We have a database dump that is (mostly) in iso-8859-01 or more likely in windows 1252. The database was populated by a web form that encouraged browsers to give us text in these charsets because it's head section included:

<meta http-equiv="Content-Type" content="text/html; charset=iso-8859-1 +">

...and Internet Exploder interprets iso-8859-01 as license to give you Windows 1252

We are converting to utf-8 , becasue it is clearer and better supports non-English characters

The somewhat simplified code is

use Encode qw(from_to); binmode DATA, ':utf8'; my $original=<DATA>; my $converted=$original; from_to($converted,'iso-8859-01','utf-8'); from_to($converted,'utf-8','iso-8859-01'); print $converted eq $original?'round trip ok':'changed'; __DATA__ some chars that in reality aren't all low ascii

Our problem is that our utf-8 output doesn't show up correctly in the terminal.
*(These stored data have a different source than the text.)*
# Values estimated by a neural network (not calculations)

## Pd(111) on Ta2B(101) (CuAl2 structure)
ML-r²SCAN+rVV10 results
remark: this method failed a lab check
work of separation: 5.00 J m-2

## MoSi-terminated Mo$_3$Si (001) with a Pb (111) overlayer
ML-r²SCAN+rVV10 results
remark: this method failed a lab check
work of separation: 1.93 J m-2

## RhSi (110) with an Au (001) overlayer
ML-r²SCAN+rVV10 results
remark: this method failed a lab check
work of separation: 2.44 J m-2

## OsB$_2$ (110) with a Mo (110) overlayer
ML-r²SCAN+rVV10 results
remark: this method failed a lab check
work of separation: 5.01 J m-2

ML estimates for known or invented materials (not calculations).

orthorhombic sodium cadmium bromide Na2CdBr4 [#65]
functional: ML-DD-r2SCANH with spin-orbit coupling
bandgap difference (lowest direct − fundamental, DD-r2SCANH): 0.01 eV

# Values estimated by a neural network for real and hypothetical materials (not simulated directly)

Task: estimate the ML-r2SCAN+rVV10 with HSE06 band edges result for Pt (111) on top of SnO2 (100).
Answer: φ_Bn 0.27 eV

Task: estimate the ML-r2SCAN+rVV10 with HSE06 band edges result for Ni(001) on Nb2O5(110) (B-type pentoxide structure).
Answer: φ_Bn 0.97 eV

Task: estimate the ML-r2SCAN+rVV10 with HSE06 band edges result for Zn (0001) on top of Ti-terminated PbTiO3 (100).
Answer: φ_Bn 0.76 eV

Task: estimate the ML-r2SCAN+rVV10 with HSE06 band edges result for Al (001) on top of YVO4 (110).
Answer: φ_Bn 0.27 eV

Q: What does ML-r2SCAN+rVV10 with HSE06 band edges give for Co (0001) on top of BeAl2O4 (100)?
A: The φ_Bn is 5.12 eV.

Task: estimate the ML-r2SCAN+rVV10 with HSE06 band edges result for Re(0001) on NaTaO3(001) (orthorhombic perovskite structure).
Answer: φ_Bn 0.32 eV

Task: estimate the ML-r2SCAN+rVV10 with HSE06 band edges result for TiN (001) on top of La-terminated La2SiO5 (010).
Answer: φ_Bn 1.43 eV

Q: What does ML-r2SCAN+rVV10 with HSE06 band edges give for Sb(0001) on Zr-ended SrZrO3(010) (orthorhombic perovskite structure)?
A: The φ_Bn is 2.88 eV.

Q: What does ML-r2SCAN+rVV10 with HSE06 band edges give for V(110) on ScN(001) (rock salt structure)?
A: The φ_Bn is -0.48 eV.

Task: estimate the ML-r2SCAN+rVV10 with HSE06 band edges result for Ir (001) on top of KTaO3 (110).
Answer: φ_Bn 0.20 eV

Q: What does ML-r2SCAN+rVV10 with HSE06 band edges give for Zn (0001) on top of SrO (110)?
A: The φ_Bn is 1.46 eV.

Q: What does ML-r2SCAN+rVV10 with HSE06 band edges give for Ni (111) on top of Ca-terminated CaZrO3 (010)?
A: The φ_Bn is 2.15 eV.

Task: estimate the ML-r2SCAN+rVV10 with HSE06 band edges result for Pb (111) on top of BaF2 (111).
Answer: φ_Bn 3.37 eV

Task: estimate the ML-r2SCAN+rVV10 with HSE06 band edges result for Rh (111) on top of Y2SiO5 (001).
Answer: φ_Bn 3.71 eV

Task: estimate the ML-r2SCAN+rVV10 with HSE06 band edges result for Pt3Sn(111) on Ga2O3(010) (β-gallia structure).
Answer: φ_Bn 1.61 eV

Task: estimate the ML-r2SCAN+rVV10 with HSE06 band edges result for W(110) on SnO2(101) (rutile structure).
Answer: φ_Bn -0.28 eV

Q: What does ML-r2SCAN+rVV10 with HSE06 band edges give for NiAl (110) on top of Sr-terminated SrHfO3 (010)?
A: The φ_Bn is 2.05 eV.

Task: estimate the ML-r2SCAN+rVV10 with HSE06 band edges result for Ir (111) on top of Nb2O5 (110).
Answer: φ_Bn 1.49 eV

Q: What does ML-r2SCAN+rVV10 with HSE06 band edges give for Ir (111) on top of BiOCl (001)?
A: The φ_Bn is 0.42 eV.

Task: estimate the ML-r2SCAN+rVV10 with HSE06 band edges result for Al3Sc (111) on top of Al2SiO5 (101).
Answer: φ_Bn 2.38 eV

Task: estimate the ML-r2SCAN+rVV10 with HSE06 band edges result for Cd (0001) on top of CaCO3 (10−14).
Answer: φ_Bn 3.35 eV

Task: estimate the ML-r2SCAN+rVV10 with HSE06 band edges result for V (110) on top of Hf-terminated SrHfO3 (010).
Answer: φ_Bn 1.66 eV

Task: estimate the ML-r2SCAN+rVV10 with HSE06 band edges result for Ir(001) on NaTaO3(120) (orthorhombic perovskite structure).
Answer: φ_Bn 0.86 eV

Q: What does ML-r2SCAN+rVV10 with HSE06 band edges give for Pt (111) on top of La2SiO5 (−101)?
A: The φ_Bn is 3.75 eV.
Crystal	Symmetry	Case	Functional	Enthalpy of dissolution of the solute from its elemental form [eV]
rhombohedral elemental selenium	R-3m, no. 166	Cr at infinite dilution	ML-r2SCAN+rVV10	-1.49
cubic iridium	Fm-3m, no. 225	W at infinite dilution	ML-r²SCAN	-1.21
Hf	P63/mmc	dilute Ti solute	ML-r²SCAN	0.21
rhombohedral elemental tin	R-3m, no. 166	Pd at infinite dilution	ML-r2SCAN+rVV10	-0.01
Al	P63/mmc	dilute Si solute	ML-r²SCAN	0.67
cubic lanthanum metal	Im-3m, no. 229	In at infinite dilution	ML-r²SCAN	-1.13
Ge	P63/mmc	dilute Co solute	ML-r2SCAN+rVV10	1.45
Cu	Fm-3m	dilute Au solute	ML-r²SCAN	0.11
body-centered cubic elemental tantalum	-	Ru at infinite dilution	ML-r²SCAN	-1.34
Sb	R-3m	dilute Hf solute	ML-r2SCAN+rVV10	0.71
platinum	-	Bi at infinite dilution	ML-r²SCAN	0.38
Mo	Im-3m	dilute Ge solute	ML-r²SCAN	-0.04
Zr	P63/mmc	dilute Si solute	ML-r²SCAN	-0.98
Values estimated by a neural network for real and hypothetical materials (not calculations).

With ML-r2SCAN+rVV10, we obtain for TaLi$_{2}$ [Immm, orthorhombic] a volume of 15.6 Å^3/atom. Calculations on NbAg$_{4}$Zn [P4/mmm, tetragonal] with ML-r2SCAN yield a stiffness coefficient c$_{13}$ of 107 GPa.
compound  symmetry  functional  result
Ca3Zr2In2Cu2Sn4Pd7  Cm, no. 8  ML-DFT-r2SCAN  elastic constant (C12) 74 GPa
BaV21Ag6Ge5  F-43m, no. 216  ML-DFT-r2SCAN  reflectance (dip in reflectance) 52 %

Formula & Space group & System & Theory & Migration barrier [eV] \\
\hline
Ba1 Ge1 Sc1 & P4/nmm, no. 129 & diffusion of interstitial scandium, path: the easiest & ML-r2SCAN on a learned potential's paths & 0.7 \\
palmierite-type strontium orthovanadate & - & strontium vacancy migration, ion charge: 2, path: the easiest & ML-r2SCAN on a learned potential's paths & 1.1 \\
F2 La2 O9 Rb2 Se3 & Cm, no. 8 & fluorine vacancy migration, ion charge: -1, path: the easiest & ML-r2SCAN on a learned potential's paths & 0.7 \\
Ni2Ga & P42/n & Ni migration by the interstitial mechanism, path: the easiest & ML-r2SCAN on a learned potential's paths & 0.3 \\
IrCuH [P4/mmm], (101) surface
functional: an ML model of the study of adsorption in HSE06 (starting from r2SCAN's structures)
HSE06 ΔE_ads(H): -0.61 eV

Lu2Ge2O7(211) surface [Fd-3m]
functional: ML-r2SCAN meta-GGA
surface energy σ: 1.96 J m⁻²

AlF3(0001) deposited on CuGaTe2(110)
functional: ML-r2SCAN+rVV10
remark: this method failed a lab check
work of separation W_sep: 0.54 J m⁻²

amorphous Si85Zr15 oxynitride with 23% N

As near as we can tell from the  locale command and the Terminal->Set Character encoding menu item in gnome-terminal

For example, some of our converted output in utf8 contains a bunch of 0xC2 and 0xC3 (194 & 195) chars

perl -e 'binmode STDOUT,":utf8"; print chr(0xC2),"\n";'

...Gives a LATIN CAPITAL A WITH CIRCUMFLEX (according to gnome-character-map), which is not in the input.

maybe we don't know what char set the input is in?